A search and rescue horse is a horse trained and used to perform mounted search and rescue. Mounted search and rescue responders can in some terrains move faster on the ground than a human on foot, transport more equipment and be physically less exhausted. Many counties have special deputized, usually volunteer, mounted search and rescue groups. Some of these groups date from World War II. Horses have two main uses: rapid response and subject transport. In places that are inaccessible to road-based emergency vehicles such as wilderness areas, large parks or other undeveloped areas these mounted search and rescue members and their horses go through extensive training that typically takes at least one year. The riders are trained in : search management, wilderness survival skills, map and compass skills, lost person behavior, use of resources, tracking skills, CPR, and first aid to name a few. The horses are trained to accept such things as: vehicle traffic, helicopters, crowds, umbrellas, flashlights, bridges, dogs, whistles, sirens, flashing lights, and public-address systems or bullhorns. The horses must also be obedient and free of vices like: kicking and biting, able to stand ties for extended periods of time, safely carry necessary equipment, and accept overnight confinement in the field like on a picket line or tether. The horses are periodically tested for fitness. A search and rescue horse can be trained to search for lost persons using its keen senses of hearing, scenting, and vision. Horses can be trained to follow scents-anything from people to narcotics. Riders generally take more training than the horses. They have known all their lives how to follow scents. Teaching people how to read the signs and allow the horse to follow the scent is the hard part.

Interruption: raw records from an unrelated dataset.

["Ga", 0.3318, 0.5003, 0.5384], ["Ga", 0.4996, 0.8332, 0.5388], ["Ga", 0.5007, 0.3332, 0.5392], ["Ga", 0.6684, 0.6682, 0.5387], ["Ga", 0.8338, 1.0, 0.539], ["Ga", 0.6663, 0.167, 0.5391], ["Ga", 0.8331, 0.4991, 0.5391], ["Ga", 0.0015, 0.8344, 0.5386], ["Ga", 0.0009, 0.3343, 0.539], ["N", 0.0, 0.5, 0.5254], ["N", 0.1667, 0.8333, 0.5254], ["N", 0.0, 0.0, 0.5254], ["N", 0.1667, 0.3333, 0.5254], ["N", 0.3333, 0.6667, 0.5254], ["N", 0.3333, 0.1667, 0.5254], ["N", 0.5, 0.5, 0.5254], ["N", 0.6667, 0.8333, 0.5254], ["N", 0.5, 0.0, 0.5254], ["N", 0.6667, 0.3333, 0.5254], ["N", 0.8333, 0.6667, 0.5254], ["N", 0.8333, 0.1667, 0.5254], ["Ga", 0.0, 0.5, 0.4839], ["Ga", 0.1667, 0.8333, 0.4839], ["Ga", 0.0, 0.0, 0.4839], ["Ga", 0.1667, 0.3333, 0.4839], ["Ga", 0.3333, 0.6667, 0.4839], ["Ga", 0.3333, 0.1667, 0.4839], ["Ga", 0.5, 0.5, 0.4839], ["Ga", 0.6667, 0.8333, 0.4839], ["Ga", 0.5, 0.0, 0.4839], ["Ga", 0.6667, 0.3333, 0.4839], ["Ga", 0.8333, 0.6667, 0.4839], ["Ga", 0.8333, 0.1667, 0.4839], ["N", 0.1667, 0.6667, 0.4704], ["N", 0.3333, 1.0, 0.4704], ["N", 0.1667, 0.1667, 0.4704], ["N", 0.3333, 0.5, 0.4704], ["N", 0.5, 0.8333, 0.4704], ["N", 0.5, 0.3333, 0.4704], ["N", 0.6667, 0.6667, 0.4704], ["N", 0.8333, 1.0, 0.4704], ["N", 0.6667, 0.1667, 0.4704], ["N", 0.8333, 0.5, 0.4704], ["N", 0.0, 0.8333, 0.4704], ["N", 1.0, 0.3333, 0.4704], ["Ga", 0.1667, 0.6667, 0.429], ["Ga", 0.3333, 1.0, 0.429], ["Ga", 0.1667, 0.1667, 0.429], ["Ga", 0.3333, 0.5, 0.429], ["Ga", 0.5, 0.8333, 0.429], ["Ga", 0.5, 0.3333, 0.429], ["Ga", 0.6667, 0.6667, 0.429], ["Ga", 0.8333, 1.0, 0.429], ["Ga", 0.6667, 0.1667, 0.429], ["Ga", 0.8333, 0.5, 0.429], ["Ga", 0.0, 0.8333, 0.429], ["Ga", 1.0, 0.3333, 0.429], ["N", 0.0, 0.5, 0.4154], ["N", 0.1667, 0.8333, 0.4154], ["N", 0.0, 0.0, 0.4154], ["N", 0.1667, 0.3333, 0.4154], ["N", 0.3333, 0.6667, 0.4154], ["N", 0.3333, 0.1667, 0.4154], ["N", 0.5, 0.5, 0.4154], ["N", 0.6667, 0.8333, 0.4154], ["N", 0.5, 0.0, 0.4154], ["N", 0.6667, 0.3333, 0.4154], ["N", 0.8333, 0.6667, 0.4154], ["N", 0.8333, 0.1667, 0.4154], ["Ga", 0.0, 0.5, 0.374], ["Ga", 0.1667, 0.8333, 0.374], ["Ga", 0.0, 0.0, 0.374], ["Ga", 0.1667, 0.3333, 0.374], ["Ga", 0.3333, 0.6667, 0.374], ["Ga", 0.3333, 0.1667, 0.374], ["Ga", 0.5, 0.5, 0.374], ["Ga", 0.6667, 0.8333, 0.374], ["Ga", 0.5, 0.0, 0.374], ["Ga", 0.6667, 0.3333, 0.374], ["Ga", 0.8333, 0.6667, 0.374], ["Ga", 0.8333, 0.1667, 0.374], ["N", 0.1667, 0.6667, 0.3604], ["N", 0.3333, 1.0, 0.3604], ["N", 0.1667, 0.1667, 0.3604], ["N", 0.3333, 0.5, 0.3604], ["N", 0.5, 0.8333, 0.3604], ["N", 0.5, 0.3333, 0.3604], ["N", 0.6667, 0.6667, 0.3604], ["N", 0.8333, 1.0, 0.3604], ["N", 0.6667, 0.1667, 0.3604], ["N", 0.8333, 0.5, 0.3604], ["N", 0.0, 0.8333, 0.3604], ["N", 1.0, 0.3333, 0.3604], ["H", 0.3333, 1.0, 0.3388], ["H", 0.1667, 0.1667, 0.3388], ["H", 0.3333, 0.5, 0.3388], ["H", 0.5, 0.8333, 0.3388], ["H", 0.6667, 0.6667, 0.3388], ["H", 0.6667, 0.1667, 0.3388], ["H", 0.8333, 0.5, 0.3388], ["H", 0.0, 0.8333, 0.3388], ["H", 1.0, 0.3333, 0.3388], ["Ga", 0.9962, 0.4951, 0.0017], ["Ga", 0.1681, 0.8308, 0.0006], ["Ga", 0.9993, 0.9961, 0.9991], ["Ga", 0.1616, 0.3286, 0.0009], ["Ga", 0.3288, 0.6603, 0.9975], ["Ga", 0.3294, 0.163, 0.0014], ["Ga", 0.4981, 0.5015, 0.0026], ["Ga", 0.6669, 0.8254, 0.9973], ["Ga", 0.4998, 0.9973, 0.0002], ["Ga", 0.6586, 0.3261, 0.0024], ["Ga", 0.8356, 0.6634, 0.0028], ["Ga", 0.8283, 0.1651, 0.998], ["N", 0.1651, 0.6628, 0.0142], ["N", 0.3341, 0.9989, 0.014], ["N", 0.1621, 0.1613, 0.0135], ["N", 0.3302, 0.4984, 0.014], ["N", 0.5003, 0.8276, 0.0114], ["N", 0.4935, 0.3312, 0.0147], ["N", 0.6686, 0.6646, 0.0144], ["N", 0.8316, 0.9962, 0.0112], ["N", 0.6618, 0.1617, 0.0148], ["N", 0.8284, 0.4931, 0.014], ["N", 0.0018, 0.8332, 0.0145], ["N", 0.9931, 0.3282, 0.0143], ["Ga", 0.1672, 0.6665, 0.055], ["Ga", 0.3338, 0.9999, 0.0551], ["Ga", 0.1656, 0.1658, 0.055], ["Ga", 0.3324, 0.5005, 0.055], ["Ga", 0.5001, 0.832, 0.0538], ["Ga", 0.4989, 0.333, 0.0556], ["Ga", 0.667, 0.6672, 0.0554], ["Ga", 0.833, 0.9996, 0.0536], ["Ga", 0.6663, 0.1655, 0.0553], ["Ga", 0.833, 0.499, 0.0555], ["Ga", 0.0012, 0.8344, 0.0553], ["Ga", 0.9984, 0.3322, 0.055], ["N", 0.0, 0.5, 0.0685], ["N", 0.1667, 0.8333, 0.0685], ["N", 0.0, 0.0, 0.0685], ["N", 0.1667, 0.3333, 0.0685], ["N", 0.3333, 0.6667, 0.0685], ["N", 0.3333, 0.1667, 0.0685], ["N", 0.5, 0.5, 0.0685], ["N", 0.6667, 0.8333, 0.0685], ["N", 0.5, 0.0, 0.0685], ["N", 0.6667, 0.3333, 0.0685], ["N", 0.8333, 0.6667, 0.0685], ["N", 0.8333, 0.1667, 0.0685], ["Ga", 0.0, 0.5, 0.1099], ["Ga", 0.1667, 0.8333, 0.1099], ["Ga", 0.0, 0.0, 0.1099], ["Ga", 0.1667, 0.3333, 0.1099], ["Ga", 0.3333, 0.6667, 0.1099], ["Ga", 0.3333, 0.1667, 0.1099], ["Ga", 0.5, 0.5, 0.1099], ["Ga", 0.6667, 0.8333, 0.1099], ["Ga", 0.5, 0.0, 0.1099], ["Ga", 0.6667, 0.3333, 0.1099], ["Ga", 0.8333, 0.6667, 0.1099], ["Ga", 0.8333, 0.1667, 0.1099], ["N", 0.1667, 0.6667, 0.1235], ["N", 0.3333, 1.0, 0.1235], ["N", 0.1667, 0.1667, 0.1235], ["N", 0.3333, 0.5, 0.1235], ["N", 0.5, 0.8333, 0.1235], ["N", 0.5, 0.3333, 0.1235], ["N", 0.6667, 0.6667, 0.1235], ["N", 0.8333, 1.0, 0.1235], ["N", 0.6667, 0.1667, 0.1235], ["N", 0.8333, 0.5, 0.1235], ["N", 0.0, 0.8333, 0.1235], ["N", 1.0, 0.3333, 0.1235], ["Ga", 0.1667, 0.6667, 0.1649], ["Ga", 0.3333, 1.0, 0.1649], ["Ga", 0.1667, 0.1667, 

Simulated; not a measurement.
{"formula": "ZnF3", "space_group": "R-3c", "property": "lattice thermal conductivity", "of": {"temperature_K": 300}, "method": {"name": "the phonons' Boltzmann equation with three-phonon, four-phonon and isotope scattering but none by electrons or spins, and wave-like tunnelling between branches, on forces from r²SCAN", "program": "The DFT code, phono3py 4.13 and FourPhonon 1.3, with our own scripts for the force constants", "known_error": "In our test on six metals, against the lattice's part in published calculations that have the electrons' scattering, three came within 15% and three were about 2 to 4 times too high, and four carbides and nitrides that we checked for their high values were 4 to 9 times too high."}, "notes": ["The conductivity is a mean over directions, for the perfect lattice as it is at 0 K, whether or not that survives to this temperature.", "The force constants were fitted to the forces in 108 randomly displaced supercells, without the long-range forces of Born charges, which need a gap.", "The forces are those of the ferromagnetic state that was calculated, at 0 K. Heat that the spins carry is left out, and so is their scattering of phonons. That scattering would lower the lattice's part, above all where the spins are disordered.", "In r²SCAN the crystal has no gap, or one of under 0.1 eV. Heat that electrons carry, which is most of a good metal's, is left out, and so is their scattering of phonons. In our test, InAs, InSb and black phosphorus, whose calculated gaps are under 0.1 eV, came within 13% of their measured conductivities. Cu, TiC and θ-TaN came within 15% of the lattice's part in published calculations that have that scattering, but W was 4 times as high. Al was about 2 to 3.5 times as high as published even without it. TiN, HfN, TaC and NbC, which were checked for their high values, were 4 to 9 times as high as published lattice parts.", "The strongest bonds set the cubic forces' share, which says little of a loosely held atom.", "The carriers' medians are weighted by the heat that each mode carries, and that of the free path needn't be the product of the other two. These medians follow whichever modes still carry the heat, so more scattering can raise them.", "Branches are counted from the lowest at each wavevector.", "The phonons' mesh has 1,089 wavevectors, and a listed mode's share of the heat is that of all its equivalent wavevectors together. The modes nearest Γ also stand for the longer waves that the mesh misses, so their shares, and those of the lowest frequencies, depend on the mesh.", "Tunnelling between branches is in the conductivity, and is left out of the shares of the heat and of the medians.", "The heat capacity and the diffusivity too are the vibrations' alone.", "The supercells' electrons are smeared by 0.2 eV, which weakens any anomaly that comes from the Fermi surface.", "Wavevectors q are in the reciprocal axes of the conventional cell.", "The remaining notes are on the crystal's structure and ground state.", "Without a U, r²SCAN can turn an insulating oxide or halide with moments into a metal.", "r²SCAN can give a metal moments that are too large, or that the real one lacks, and can choose the wrong order."], "caution": "Some of these results are doubtful; see the notes after them.", "values": {"conductivity_W_per_m_K": 5.4, "conductivity_by_axis_W_per_m_K": {"a": 4.5, "b": 4.5, "c": 7.2}, "isotopically_pure_conductivity_W_per_m_K": 5.4, "conductivity_in_100_nm_grains_W_per_m_K": 4.4, "conductivity_by_axis_within_one_100_nm_grain_W_per_m_K": {"a": 3.8, "b": 3.8, "c": 5.8}, "frequency_below_which_heat_is_carried_in_100_nm_grains_cm-1": {"50%": 79, "90%": 325}, "percent_of_heat_by_the_lowest_three_branches_in_100_nm_grains": 72, "lattice_thermal_diffusivity_mm2_per_s": 1.8, "isochoric_heat_capacity_MJ_per_m3_K": 3.03, "heat_carriers": {"median_free_path_nm": 12, "median_speed_km_per_s": 2.8, "median_lifetime_ps": 3.9, "percent_of_heat_capacity_that_carries_half_the_heat": 2.6}, "frequency_below_which_heat_is_carried_cm-1": {"50%": 69, "90%": 274}, "percent_of_heat_by_frequency_cm-1": {"0 to 50": 34, "50 to 100": 39, "100 to 150": 8, "150 to 200": 5, "200 to 250": 3, "250 to 300": 2, "300 to 350": 2, "350 to 400": 3, "over 400": 5}, "percent_of_heat_by_branch": {"1": 33, "2": 28, "3": 16, "4": 1, "5": 1, "6": 1, "7 to 24": 19}, "modes_that_carry_the_most_heat": [{"branch": 1, "at": "q = (1/11, 0, 0)", "equivalent_wavevectors": 6, "frequency_cm-1": 19, "speed_km_per_s": 3.7, "lifetime_ps": 39, "percent_of_heat": 4.3}, {"branch": 2, "at": "q = (1/11, 0, 0)", "equivalent_wavevectors": 6, "frequency_cm-1": 19, "speed_km_per_s": 3.2, "lifetime_ps": 40, "percent_of_heat": 3.1}, {"branch": 3, "at": "q = (1/11, 0, 0)", "equivalent_wavevectors": 6, "frequency_cm-1": 29, "speed_km_per_s": 4.9, "lifetime_ps": 14, "percent_of_heat": 2.7}, {"branch": 2, "at": "q = (0, 1/11, 1/3)", "equivalent_wavevectors": 6, "frequency_cm-1": 26, "speed_km_per_s": 3.2, "lifetime_ps": 31, "percent_of_heat": 2.6}, {"branch": 2, "at": "q = (1/11, 1/11, 1/3)", "equivalent_wavevectors": 12, "frequency_cm-1": 38, "speed_km_per_s": 3.6, "lifetime_ps": 11, "percent_of_heat": 1.9}, {"branch": 1, "at": "q = (1/11, 1/11, 1/3)", "equivalent_wavevectors": 12, "frequency_cm-1": 31, "speed_km_per_s": 2.8, "lifetime_ps": 18, "percent_of_heat": 1.7}, {"branch": 3, "at": "q = (0, 0, 1/3)", "equivalent_wavevectors": 2, "frequency_cm-1": 38, "speed_km_per_s": 4.5, "lifetime_ps": 22, "percent_of_heat": 1.6}, {"branch": 1, "at": "q = (1/11, 0, 1/3)", "equivalent_wavevectors": 6, "frequency_cm-1": 21, "speed_km_per_s": 1.9, "lifetime_ps": 44, "percent_of_heat": 1.3}], "heat_capacity_weighted_anharmonic_linewidth_percent_of_frequency": 4.9, "cubic_forces_at_classical_thermal_displacements_percent_of_harmonic": 26, "four_phonon_percent_of_heat_carrying_phonons_scattering": 7, "tunnelling_percent_of_conductivity": 8}, "structure": {"cell": {"a": 4.981, "c": 13.294}, "sites": [["Zn", "6b", 0, 0, 0], ["F", "18e", 0.3745, 0, 0.25]], "relaxed_in": "r²SCAN", "starting_structure": "a calculated one from the Alexandria database"}, "ground_state": {"method": "r²SCAN", "program": "dft", "energy_above_hull_meV_per_atom": 101, "magnetic_order": "ferromagnetic"}, "notes_on_the_results": {"notes": ["The conductivity would be 7% higher without four-phonon scattering, and 4% lower in the relaxation-time approximation.", "Our own correction for the longest sound waves, which phono3py's mesh samples poorly, gives 8% of the conductivity.", "The grains' walls are taken to scatter every phonon. The conductivity in grains includes 0.46 W/(m K) of tunnelling, which was calculated again with the walls' scattering added to the modes' widths. The values by axis within one grain include tunnelling.", "Tunnelling isn't calculated again for the mean values without four-phonon scattering and with one isotope of each element, but is held at 0.45 W/(m K).", "By the fitted force constants, the lowest optical mode at Γ is 124 cm⁻¹, with 100% of its kinetic energy on F; and the lowest mode of the waves that double the cell, at q = (0, 1/2, 1), is 70 cm⁻¹, with 60% of its kinetic energy on Zn and 40% on F. A mode can be low because its atoms are heavy, so these shares needn't show which atom is held most loosely.", "At 300 K its phonons are strongly damped. Heat then also shifts their frequencies, which is left out, and can change the value by a third or more.", "A separate calculation of its harmonic spectrum, by frozen waves, found no imaginary mode at its own wavevectors.", "The remaining notes are on the crystal's structure and ground state.", "The Zn ions lie on a symmetry axis and, by a rough count from the net moment, may have their d level partly filled, and no run started from a Jahn–Teller distortion that alternates from ion to ion. So r²SCAN could have missed a gap that needs such a distortion, or an order of the orbitals or charges."]}, "run_times": {"this_property": ["Drawing of randomly displaced supercells: 1 s on 4 vCPUs (AMD EPYC).", "r²SCAN single point, 112 runs (spin-polarised): from 9 s (24 atoms, 60 k-points) to 59 s (40 atoms, 98 k-points) on 16 vCPUs, summing to 42 min.", "phono3py and FourPhonon, phonon Boltzmann transport with three-phonon scattering and randomly sampled four-phonon processes, after a fit of force constants to given forces (8 atoms, 1,089 three-phonon q-points): 2.8 min on 16 vCPUs (Intel Xeon).", "Together these used 12 vCPU-hours."]}}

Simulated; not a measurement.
{"formula": "KGe3TaO9", "space_group": "P-6c2", "property": "spin–orbit splittings at the band edges", "method": {"name": "r²SCAN with spin–orbit coupling", "program": "dft", "known_error": "In our tests on 11 semiconductors with no atom heavier than tellurium, r²SCAN's split-off energies were typically 5% under the measured ones (in Carrier and Wei, arXiv:cond-mat/0403409), while its gaps are usually too narrow, and its spin splittings have had only one test against measurement (Sakano et al., arXiv:1205.3005)."}, "notes": ["The bands, and so the gap, were made self-consistent with spin–orbit coupling, with no atom moved.", "The remaining notes are on the crystal's structure and ground state.", "In a wide-gap oxide of Ti, V, Nb, Ta, Mo or W, the gap in r²SCAN is typically 0 to 15% below the measured edge of absorption, by our tests."], "values": {"r²SCAN_gap_without_the_coupling_eV": 4.39, "r²SCAN_gap_with_the_coupling_eV": 4.38, "valence_top_at": "M", "conduction_bottom_at": "Γ", "valence_spin_splitting_meV": 0, "valence_spin_splitting_coefficient_α_eV_Å": "under 0.05", "conduction_spin_splitting_meV": 0, "conduction_spin_splitting_coefficient_α_eV_Å": "under 0.05"}, "structure": {"cell": {"a": 6.99, "c": 10.215}, "sites": [["K", "2a", 0, 0, 0], ["Ge", "6k", 0.4485, 0.0429, 0.25], ["Ta", "2c", "1/3", "2/3", 0], ["O", "6k", 0.4013, 0.2676, 0.25], ["O", "12l", 0.1066, 0.429, 0.1099]], "relaxed_in": "r²SCAN", "starting_structure": "a measured one from the Crystallography Open Database"}, "ground_state": {"method": "r²SCAN", "program": "dft", "energy_above_hull_meV_per_atom": 12, "magnetic_order": "none"}, "notes_on_the_results": {"notes": ["Without the coupling, neither edge is a threefold level that lies clear of the other bands, so no split-off energy is given.", "Spins at the valence edge: the band's two branches lie within 1 meV of each other. Near M they have no splitting that is linear in k, or one with a coefficient under 0.05 eV Å.", "Spins at the conduction edge: the band's two branches lie within 1 meV of each other. Near Γ they have no splitting that is linear in k, or one with a coefficient under 0.05 eV Å."]}, "run_times": {"this_property": ["r²SCAN+SOC single point with band energies (28 atoms, 48 k-points, with a search for the band edges over many further k-points): 1.9 min on 16 vCPUs (AMD EPYC)."]}}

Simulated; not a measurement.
{"formula": "Mn3Ni12Ge", "space_group": "P4/mmm", "property": "Bader charges", "method": {"name": "r²SCAN, with Bader's analysis of the density", "program": "our DFT code", "known_error": "In our tests on over 100 crystals, our DFT code's and VASP's mean charges of an element differed by 0.01 e in the median, and by about 0.3 e at most, in perchlorates, where our DFT code's match a calculation with all the electrons."}, "notes": ["Sites are numbered by element in the order of the structure's list, and are given only where an element's atoms differ by 0.05 e or more.", "A Bader charge is not an oxidation state: in a salt it's usually smaller, and in an alloy it also counts how the atoms share the space.", "Our own script averages the atoms' charges, and gives any maximum of the density on a bond between two like atoms of a non-metal or metalloid to those atoms.", "Electrons between the atoms, as in an electride, count as an atom's unless the density has a maximum there.", "The remaining notes are on the crystal's structure and ground state.", "r²SCAN can give a metal moments that are too large, or that the real one lacks, and can choose the wrong order."], "values": {"mean_charges_e": {"Mn": 0.68, "Ni": -0.19, "Ge": 0.18}, "charges_of_unlike_sites_e": {"Ni1": -0.23, "Ni2": -0.08, "Ni3": -0.21, "Ni4": -0.23, "Ni5": -0.15}, "mean_basin_volumes_Å3": {"Mn": 10.1, "Ni": 11.3, "Ge": 12.4}}, "structure": {"cell": {"a": 3.554, "c": 14.133}, "sites": [["Mn", "1a", 0, 0, 0], ["Mn", "2g", 0, 0, 0.2499], ["Ni", "1c", 0.5, 0.5, 0], ["Ni", "1d", 0.5, 0.5, 0.5], ["Ni", "2h", 0.5, 0.5, 0.2517], ["Ni", "4i", 0, 0.5, 0.1254], ["Ni", "4i", 0, 0.5, 0.3764], ["Ge", "1b", 0, 0, 0.5]], "relaxed_in": "r²SCAN", "starting_structure": "a calculated one from the Alexandria database"}, "ground_state": {"method": "r²SCAN", "program": "our DFT code", "energy_above_hull_meV_per_atom": 4, "magnetic_order": "ferromagnetic"}, "run_times": {"this_property": ["Our DFT code, r²SCAN single point with Bader charges (16 atoms, 1,352 k-points, spin-polarised): 91 s on 16 vCPUs (AMD EPYC)."]}}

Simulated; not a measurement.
{"formula": "Ba4YFe3O12", "space_group": "P-1", "property": "altermagnetism and spin splitting", "method": {"name": "r²SCAN+U (U = 2.5 eV on Fe)", "program": "dft", "known_error": "Its classing of a given order agreed with a second analysis for all 137 antiferromagnets in our tests, so it is as sure as the calculated order and structure."}, "notes": ["These values belong to the calculated collinear order, which may well not be the real one, and another order would have others.", "The remaining notes are on the crystal's structure and ground state.", "In our tests on oxides, the gap in r²SCAN with a U missed measured ones by 0.5 eV on average, and was about as often too wide as too narrow.", "r²SCAN+U can choose the wrong magnetic order, or give one to a crystal that really has none."], "caution": "The crystal's structure or ground state is in some doubt; see the notes after the results.", "values": {"is_altermagnet": false, "largest_spin_moment_within_a_sphere_μB": 3.17}, "structure": {"cell": {"a": 5.772, "b": 5.874, "c": 10.045, "alpha": 74.78, "beta": 89.45, "gamma": 60.61}, "sites": [["Ba", "2i", 0.1331, 0.7341, 0.3931], ["Ba", "2i", 0.2936, 0.4172, 0.8506], ["Y", "1a", 0, 0, 0], ["Fe", "1f", 0.5, 0, 0.5], ["Fe", "2i", 0.3938, 0.2045, 0.228], ["O", "2i", 0.177, 0.2074, 0.3784], ["O", "2i", 0.1942, 0.5941, 0.1536], ["O", "2i", 0.2052, 0.1207, 0.128], ["O", "2i", 0.3434, 0.8691, 0.8802], ["O", "2i", 0.3816, 0.2383, 0.6077], ["O", "2i", 0.3898, 0.7885, 0.6267]], "relaxed_in": "r²SCAN+U (U = 2.5 eV on Fe)", "starting_structure": "a guess, made by putting other elements into another crystal's structure, and relaxing or resizing it with learned potentials"}, "ground_state": {"method": "r²SCAN+U", "program": "dft", "energy_above_hull_meV_per_atom": 9, "magnetic_order": "antiferromagnetic"}, "notes_on_the_results": {"notes": ["In the calculated order, spins are opposed in all of the Fe1–Fe2 pairs at 2.62 Å. An element's sites are numbered as they come in the structure. The real crystal's pattern can be another.", "It isn't an altermagnet, since a translation takes one spin's atoms to the other's, which makes the two spins' bands the same at every k-point. None of the orders that were searched is one.", "The remaining notes are on the crystal's structure and ground state.", "The crystal's relaxation began in space group R-3m with 20 atoms in the primitive cell, and didn't keep that symmetry.", "In rougher runs, whose k-points may differ, another magnetic order lies only 1.7 meV per Fe above the one that is given, and has a gap in r²SCAN+U that is about 0.4 eV wider."]}}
0.02 J/m², in 4 of 34 films with an ending or moved ions that keep their phase. The largest gain was 0.09 J/m², or 8% of their mean surface energy."], "members": [{"member": "2 × (O replaced by NH) on each face", "r²SCAN+rVV10": 597.7, "r²SCAN": 543.4, "PBEsol": 528.0, "LDA": 604.1, "one-shot HSE06": 489.8}, {"member": "1 × (3 O replaced by 2 N) on each face", "r²SCAN+rVV10": 952.1, "r²SCAN": 886.9, "PBEsol": 845.1, "LDA": 957.5, "one-shot HSE06": 807.3}], "agreement": {"margin": 3.0, "all methods": {"on_each_member's_sign": {"agree": 2, "disagree": 0}, "on_each_pair's_order": {"agree": 1, "disagree": 0}}, "r²SCAN against r²SCAN+rVV10": {"on_each_member's_sign": {"agree": 2, "disagree": 0}, "on_each_pair's_order": {"agree": 1, "disagree": 0}, "mean_difference": -59.8, "mean_absolute_difference_as_percent_of_the_mean_size": 7.7, "mean_absolute_difference_in_changes_between_members_as_percent_of_their_mean_size": 3.1}, "PBEsol against r²SCAN+rVV10": {"on_each_member's_sign": {"agree": 2, "disagree": 0}, "on_each_pair's_order": {"agree": 1, "disagree": 0}, "mean_difference": -88.4, "mean_absolute_difference_as_percent_of_the_mean_size": 11.4, "mean_absolute_difference_in_changes_between_members_as_percent_of_their_mean_size": 10.5}, "LDA against r²SCAN+rVV10": {"on_each_member's_sign": {"agree": 2, "disagree": 0}, "on_each_pair's_order": {"agree": 1, "disagree": 0}, "mean_difference": 5.9, "mean_absolute_difference_as_percent_of_the_mean_size": 0.8, "mean_absolute_difference_in_changes_between_members_as_percent_of_their_mean_size": 0.3}, "one-shot HSE06 against r²SCAN+rVV10": {"on_each_member's_sign": {"agree": 2, "disagree": 0}, "on_each_pair's_order": {"agree": 1, "disagree": 0}, "mean_difference": -126.0, "mean_absolute_difference_as_percent_of_the_mean_size": 16.3, "mean_absolute_difference_in_changes_between_members_as_percent_of_their_mean_size": 10.4}}}]}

Using horses for their scent-detecting ability is nothing new; Native Americans had long known about their ability and used horses to find buffalo herds. The ground scent is what bloodhounds follow, but air scent is the horse’s forte. The key is to recognize the signs when a horse is searching for a smell, has detected a scent and is following it, and the signals given if the horse loses it. Typically, the horse can detect a scent between 100 and 200 feet. This range is more adequate to find anyone lying in long grass, scrubland, or off to the side of a trail. What horses are following is a general human scent, not the scent of a particular person. If the horse finds the wrong person such as another searcher, you simply reward the horse and move on as you would with an air-scenting canine. The horse thinks it’s the best game in the world. It is believed that air-scenting horses will gain greater acceptance in search and rescue circles over the coming years and become another tool for search teams since they can cover long distances, often through quite difficult terrain.

Thank you for your time and attention. I hope you have learned something new about horses today.

3 Responses to Horses To The Rescue

  • NLinder says:

    Wow!! I can’t believe a 5th grader wrote this!! Great job Caitlin!! I am super impressed!

  • lwilliams says:

    Outstanding!!! She is a better writer than a lot of college students that i’ve known.

  • sdelyra says:

    This is a great job. Did anyone from our unit help Caitlin? It seems that we should stay in touch with her and her parents – there is a pony in here somewhere.